In Praise of Older Men

Women have always been my strength. I don't know how I would have survived any of life's challenges without my female friends and relatives. Over the years of raising children, homeschooling, and now caring for a sick husband, I have always been able to rely on those faithful females for help. During crises and the birth of babies, casseroles would appear on my doorstep, impromptu babysitting would be offered if I got sick, and general moral support could always be counted on over the phone or in person. Nothing has changed over the years except that those many, rich friendships have deepened and new ones have been added. I hope I have been equally supportive.

But the group that has surprised me is a different one, one that was essentially absent during those busy childcare years. They were involved in their own families and working hard to support them. You'd see them coaching your kid's soccer or hockey team but otherwise they were invisible to me, so busy was I in our own family affairs.

Growing up I hardly knew my brother. Older by ten years than I, he left home when I was only seven. Dad was a busy teacher and principal and always involved in community work. He was a kind but rather aloof and undemonstrative father whom I came to know and love much more deeply as I grew into a parent myself and was able to see him interact warmly with my own children. The same can be said of my brother. On top of the little contact I had with the most significant men in my life during those formative years, a time when my teachers were mostly female (except for Dad for three years in what was a purely student-teacher relationship), I then attended an all-girl high school where I boarded ten months of the year. In my work, I've always stood beside women, not men. Then in the world of romance there were few boyfriends, my interaction with boys limited and shy.

So, apart from my very warm relationship with Michael and now my son and my brother, I have been close to very few men in my life.  Yet among the biggest delights for me over the past two years of Michael's intensive care are the friendly relationships that have developed with a number of kind men in our community. These fellows were friends of Michael during his sports days or they are the husbands of some of my female friends. Some are men in the neighbourhood, who, moved by Michael's plight, have simply stepped forward to help us out whenever they can on weekends. Most still work; some are retired.

These men arrive on our doorstep, sometimes toting batches of cookies baked by their wives or, in the case of one fellow, frozen delicacies culled from his five-star restaurant supply of gourmet food. Mostly they sit and keep quiet company with Michael while I dash out and walk my dogs, grab some groceries or spend the weekend working at the Nearly New Shop once a month.
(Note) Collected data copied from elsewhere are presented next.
DFT results

Q: What does vdW-DF3-opt1 give for Nb3Si2 (space group #127) (under 15 GPa pressure) (remark: doubtful: the average over energy may be far from the value at the Fermi level itself, and can even change the other way)?
A: The density of electronic states g(E) within roughly 0.2 eV on either side of the Fermi level is 0.679 states/eV per atom.

Task: estimate the r2SCAN+D3(BJ) result for HfPtO4 (space group I41md).
Answer: volume 11.7 Å^3/atom

Task: estimate the hybrid DFT (HSE06) result for TaNbN2 (space group Pmma).
Answer: density of electronic states g(E) within roughly 0.2 eV on either side of the Fermi level 0.122 states/eV per atom

Task: estimate the DFT (PBEsol) result for Li8Cu (space group I4/mmm) (+1% biaxial strain in the (100) plane).
Answer: volume 17.6 Å^3/atom

Q: What does DFT (r2SCAN) give for Sn3Si3C8 (space group #160) (under 1.5 GPa pressure)?
A: The unit cell dimension a is 3.246 Å, the cell parameter along the c axis is 55.78 Å, the crystallographic density Dx is 5.251 g/cm³, the avg. NN distance rNN is 1.893 Å, the minimum distance from C to its nearest neighbors is 1.582 Å and the longest C–neighbour distance in the first coordination sphere is 2.199 Å.

Q: What does DFT (r2SCAN) give for LaRuPtSi2 (space group P4/nmm)?
A: The crystallographic density Dx is 9.116 g/cm³, the avg. NN distance rNN is 2.592 Å, the unit cell dimension a is 4.293 Å, the cell parameter along the c axis is 9.709 Å and the average Ru-site bond length (4 nearest neighbors) is 2.409 Å.

Task: estimate the PET-MAD-S 1.6 (machine-learned potential) result for NaSrRhF6 (space group #149).
Answer: lowest optical phonon frequency at Γ (imaginary shown as negative) 50.28 cm-1

Task: estimate the DFT (PBEsol) result for HfZr3O8 (space group P422).
Answer: E_onset (α = 10 μm⁻¹) 4.506 eV, power reflection coefficient at 589 nm 16.81 %, refractive index at a wavelength of 589 nm 2.390, absorption index k at 589 nm 0.000, refractive index at a wavelength of 193 nm 2.666 and absorption index k at 193 nm 0.881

Some are old soccer buddies so if there is a game on the tube, the two of them sit in companionable silence. Others are not sports fans but keep company nonetheless, making tea and chatting to my mute husband who, I'm sure, welcomes the change of face.  Occasionally one will help me with a household problem, adding expertise where I have none. One of them, last weekend, fed Michael his lunch then cleaned up my kitchen afterwards, a gold star moment.
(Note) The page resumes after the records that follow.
Simulation summary

The (001) surface of Mo2GaB2 (Pmmn) was studied in r²SCAN, where its surface energy γ equals 1.39 J m⁻².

## Fe2Nb4O13 (No. 2)
r2SCAN+U+rVV10 results
net moment: 0.0 μB/atom

## Al3VO7 (C2), (010) surface
r2SCAN results
remark: may be polar
surface energy: 1.3 J/m2

## Fe3B2 (No. 127)
r2SCAN results
largest atomic moment: 2.68 μB
magnetisation: 1.90 T
size of the spin polarisation at Fermi level: 32 %
lead of parallel spins over the best other order: 125 meV per magnetic atom

## AgInO(AsO4) (No. 19)
r2SCAN+rVV10 results
net moment: 0.0 μB/atom

## Mn2AlO2F3 (Cm)
r2SCAN+U results
largest atomic moment: 4.22 μB
magnetisation: 0.00 T
lead of parallel spins over the best other order: -29 meV per magnetic atom

## ZnSn2SiO5 (No. 107)
r2SCAN+rVV10 results
density: 5.92 g/cm³
energy above competing phases: 277 meV/atom
cohesive energy: 4.85 eV/atom

## La3V4Fe3 (No. 129)
r2SCAN results
energy of formation: 0.0 eV/atom

## NbRuWTe6 (P21)
r2SCAN+rVV10 results
density: 8.02 g/cm³
energy above competing phases: 52 meV/atom
cohesive energy: 4.40 eV/atom
states at Fermi level: 0.23 per eV per atom

## Zn2FeScO5 (No. 194)
r2SCAN+U results
volume: 12 Å³/atom

## NiIn3O6 (Pcca)
r2SCAN+U results
remark: the magnetic order is undecided
net moment: 0.1 μB/atom

## K2MnCl6 (No. 225)
HSE06 results
energy of formation: -1.5 eV/atom

## AgCu2SbS4 (No. 121)
r2SCAN results
net moment: 0.0 μB/atom

## LaPtPO (No. 129)
r2SCAN+rVV10 results
volume: 18 Å³/atom

## BaFeSi4O10 (No. 18)
r2SCAN+U results
bulk modulus: 57 GPa
measured: BaFeSi4O10 (gillespite I (tetragonal), P4/ncc): bulk modulus 62 GPa (single crystal, isothermal, static compression)

## Au21C10Se10 (No. 1), no spin
r2SCAN+rVV10 results
density: 11.04 g/cm³
cohesive energy: 4.45 eV/atom
states at Fermi level: 0.185 per eV per atom

## BaTi2PdAs4 (P63/mmc)
r2SCAN results
volume: 21 Å³/atom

What is most pleasing is that these fine fellows rarely seem to be in a rush and almost always stay for a time after I get home, allowing me to get to know them better. With sock-feet up on the coffee table, the television muted in the background and Michael listening in or snoozing on the couch, we cover a lot of topics from family news, community issues, health, political, financial and social topics - our reach is broad. I am grateful to these comfortable men who drop into my solitary space, adding to my world the male voice that has otherwise disappeared.

I still count on the women in my life, and that will never change, but I now have this gang of guys as backup too, people I might otherwise not have had the opportunity to get to know.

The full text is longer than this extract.